● **Exercise requirements**
Write out again each line of the material below, unchanged, from the first one to the line that holds "tension 3.242 GPa".

● **Provided records**
▼

DFT results

* CuSiO3 [Pmma], -1% biaxial strain in the (001) plane: rVV10 (remark: not the ground state) largest spin moment on one atom 0.664 μB, energy relative to the unstrained cell 1.245 meV/atom, mean in-plane stress, positive in tension -1.704 GPa
* Sr2RuAlO6 [Fm-3m], +1% biaxial strain in the (001) plane: HSE06 (remark: not the ground state) largest spin moment on one atom 1.780 μB, energy relative to the unstrained cell 2.338 meV/atom, mean in-plane stress, positive in tension 3.242 GPa
* RbFeS2 [C2/c], on the lattice of RbFeSe2: LDA largest spin moment on one atom 3.019 μB
* BaCoS2O8 [C2/m]: r2SCAN+rVV10 largest spin moment on one atom 2.656 μB
* Mn3Si [P4/mmm]: LDA (remark: doubtful: the cells may be in different spin or electronic states, so their differences needn't come from the stated change) largest spin moment on one atom 1.062 μB [measured: Mn3Si (DO3, Fm-3m): ordered moment 0.19 μB (for Mn, A,C site)]
* AgMnAlTe3 [Cm]: r2SCAN0 (remark: not the ground state) largest spin moment on one atom 4.553 μB
* LiRuBr4 [I-4]: r2SCAN (remark: doubtful: a missing or small moment may come from starting with too little spin, or none) largest spin moment on one atom 0.761 μB
* MgRuO4F [C2/m]: HISS largest spin moment on one atom 0.451 μB
* M'-GdTaO4, -1% biaxial strain in the (001) plane: r2SCAN largest spin moment on one atom 6.928 μB, energy relative to the unstrained cell 2.207 meV/atom, mean in-plane stress, positive in tension -2.850 GPa
* CaMnF6 [R-3], -3% uniaxial strain along [0001]: TM largest spin moment on one atom 2.668 μB
* CuV2O6 [P-1]: HSEsol largest spin moment on one atom 0.739 μB [measured: ordered moment 0.72 μB (for Cu, assuming one of two possible magnetic structures, extrapolated to 0 K, by neutron diffraction, on a powder)]
* Ba2FeTaO6 [Fm-3m], on the lattice of Ba2AlTaO6: TASK largest spin moment on one atom 4.243 μB
* CuAu3F8 [C2/m]: r2SCAN+D3(BJ) (remark: doubtful: two programs disagree under rVV10) largest spin moment on one atom 0.686 μB, energy of mixing from AuF2 and CuF2 in the Cmce structure -10.85 meV/atom
* Cs3RbNi2O4 [Amm2]: r2SCAN50 largest spin moment on one atom 1.686 μB, energy of mixing from Cs2NiO2 and Rb2NiO2 in the I4/mmm structure 7.650 meV/atom
* LiY2RuO6 [P2_1/c]: r2SCAN (remark: not the ground state; doubtful: differences from other cells or methods may come from unequal k-meshes, smearings or other settings) largest spin moment on one atom 1.760 μB
* NbIrCoAl [F-43m]: LDA (remark: doubtful: the smearing may have much effect on the result) largest spin moment on one atom 1.176 μB
* 2H-VSe2: r2SCAN+SOC largest spin moment on one atom 1.127 μB, largest orbital moment on one atom, in size 0.008 μB
* NaMoTl2F6 [Fm-3m]: PBEsol+SOC largest spin moment on one atom 2.493 μB, largest orbital moment on one atom, in size 0.072 μB
* corundum V2O3: HSE06 (remark: doubtful: it relaxed to a cell whose proportions differ from the given one's by over 8%) largest spin moment on one atom 1.673 μB [measured: ordered moment 1.2 μB (for V)]
* MnSc2S2Se2 [P1]: TPSS largest spin moment on one atom 4.241 μB
* Mg3Mn3Se4Te2 [P3m1], +3% biaxial strain in the (0001) plane, other dimensions held: LDA (remark: not the ground state) largest spin moment on one atom 4.852 μB
* RbCrF6 [R-3]: HSE03 (remark: doubtful) largest spin moment on one atom 0.900 μB
* CoCu2In2 [P3m1]: WC (remark: doubtful) largest spin moment on one atom 0.425 μB
* La5YMo2O12 [P1]: WC (remark: not the ground state) largest spin moment on one atom 2.346 μB
* Fr2MoCuI6 [Fm-3m]: B1WC (remark: not the ground state) largest spin moment on one atom 2.519 μB
* MgMn3SeTe3 [C2], on the lattice of MgMn3STe3: HISS (remark: doubtful) largest spin moment on one atom 4.614 μB
* La2FeAlO6 [I4/m], +1.5% biaxial strain in the (001) plane: optB86b-vdW+SOC (remark: not the ground state) largest spin moment on one atom 3.947 μB, largest orbital moment on one atom, in size 0.021 μB
* KIrF6 [R-3m]: LAK largest spin moment on one atom 1.399 μB
* Pt7Ni [Fm-3m]: PBEsol largest spin moment on one atom 0.904 μB, Poisson's ratio (Hill average) 0.360, longitudinal speed of sound in a polycrystal 4.401 km/s, transverse speed of sound in a polycrystal 2.059 km/s, elastic Debye temperature 282.7 K
* MnF3 [Pm-3m]: WC largest spin moment on one atom 3.663 μB [measured: MnF3 (monoclinic, C2/c): ordered moment 4 μB (for Mn, 4.2 K)]
* ScNiF6 [R-3], at 6 GPa: r2SCAN largest spin moment on one atom 2.246 μB
* Ba2LuFeO6 [Fm-3m]: LAK (remark: not the ground state) largest spin moment on one atom 2.779 μB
rhombohedral Zn2Si (space group R-3m) by AM05 => density of states within about 0.2 eV of the Fermi level 0.307 states/eV per atom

Calculated properties

## bare W(110), reaction Hf(OtBu)4 → C16H35HfO4* + H* (by C-H scission; Hf(OtBu)4 = tetrakis(tert-butoxo)hafnium) at a full inhibitor layer of butanethiol (bound by BuSH → C4H9* + S* + ½ H2; 2.7 per nm²), 1.48 nm² cell
r2SCAN+rVV10 results
remark: an unconfirmed saddle; the inhibitors move aside, over an unknown barrier
Bader charge of the reacting W atom at the transition state: 0.38 e
Bader charge of the reacting C atom at the transition state: -0.28 e
Bader charge of the reacting H atom at the transition state: -0.21 e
[r²SCAN+rVV10] C12H16Cl2MnN2O3 in P-1: E_f = -0.38 eV/atom
[r²SCAN+U+rVV10] Cu2(NO3)4·5H2O in C2/c: E_f = -0.77 eV/atom
[r²SCAN+rVV10] C22H8F8 in P-1: E_f = -0.32 eV/atom
[r2SCAN meta-GGA] Ni6RuPt in P4/mmm: E_f = 0.01 eV/atom
[r2SCAN meta-GGA] Ba3Ca3Cr2N8 in P212121: E_f = -1.12 eV/atom
[r2SCAN meta-GGA] Mg3Ir2In3 in P-62m: E_f = -0.27 eV/atom
[r²SCAN+rVV10] NiPt2Se6 in C2/m: E_f = -0.38 eV/atom
[r2SCAN meta-GGA] Sc2Co2Ni15 in R-3m: E_f = -0.13 eV/atom
[r2SCAN meta-GGA] Mg8Ni2In3 in Cmmm: E_f = -0.04 eV/atom
[r²SCAN+U+rVV10] Tl2VBr4 in Pbam: E_f = -1.04 eV/atom
[r²SCAN+U] CaLa2FeO6 in P-1: E_f = -2.96 eV/atom
[r2SCAN meta-GGA] Ta2Pt9Ag in P4/mmm: E_f = -0.56 eV/atom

aqueous Zr-O scission with HCl as the etching species (Zr(OH)3-OZr(OH)3 cluster for ZrO2)	reactants plus 3 explicit H2O, preformed etchant complex conc. 1 M, incoming group attaches to the metal first	ωB97M-V/SMD//B3LYP-D4	this method missed its lab check; includes the metal's uptake of water; the metal may hold too few waters; forms with a further bridge, which can be much lower, were left out	ΔE_el(separated reactants → reactant complex) -178.9 kJ mol⁻¹; TS1 electronic energy relative to the free reactants (Zr-Cl bond forms) -160.6 kJ mol⁻¹; electronic energy ΔE of the intact-bond intermediate with a new non-aqua ligand on the metal, measured from the isolated reactants -188.7 kJ mol⁻¹; electronic energy of TS2 (Zr-O bond cleavage) relative to the separated reactants -137.3 kJ mol⁻¹; ΔE_el(separated reactants → product complex) -148.5 kJ mol⁻¹
aqueous cleavage of the Ge-O bond of Ge(GeH3)3-OH (a cluster model of germanium) by HF2⁻	3 extra explicit H2O, [etchant] = 1 M, associative pathway	ωB97M-V/SMD//B3LYP-D4	this method missed its lab check	ΔE_el(separated reactants → reactant complex) -38.8 kJ mol⁻¹; electronic energy of TS1 (Ge–F bond formation and 2 H transfers) relative to the separated reactants 8.6 kJ mol⁻¹; electronic energy of the first intermediate (adduct) relative to the separated reactants -42.7 kJ mol⁻¹; electronic energy of TS2 (H transfer) relative to the separated reactants -11.8 kJ mol⁻¹; INT2 (adduct) electronic energy relative to infinitely separated reactants -21.4 kJ mol⁻¹; electronic energy of the third transition state relative to the separated reactants (Ge-O breaks and 2 H transfers) 3.6 kJ/mol
aqueous cleavage of the Sn-O bond of Sn(OH)3-OSn(OH)2CH3 (a cluster model of a tin-oxo resist) by acid hydrolysis with H3O⁺	hydrolysis reaction, 3 additional explicit waters, etchant concentration 1 mol/L	ωB97M-V/SMD//B3LYP-D4	this method missed its lab check; includes the metal's uptake of water; the metal may hold too few waters; forms with a further bridge,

▲

● **Answer space**
DFT results

* CuSiO3 [Pmma], -1% biaxial strain in the (001) plane: rVV10 (remark: not the ground state) largest spin moment on one atom 0.664 μB, energy relative to the unstrained cell 1.245 meV/atom, mean in-plane stress, positive in tension -1.704 GPa
* Sr2RuAlO6 [Fm-3m], +1% biaxial strain in the (001) plane: HSE06 (remark: not the ground state) largest spin moment on one atom 1.780 μB, energy relative to the unstrained cell 2.338 meV/atom, mean in-plane stress, positive in tension 3.242 GPa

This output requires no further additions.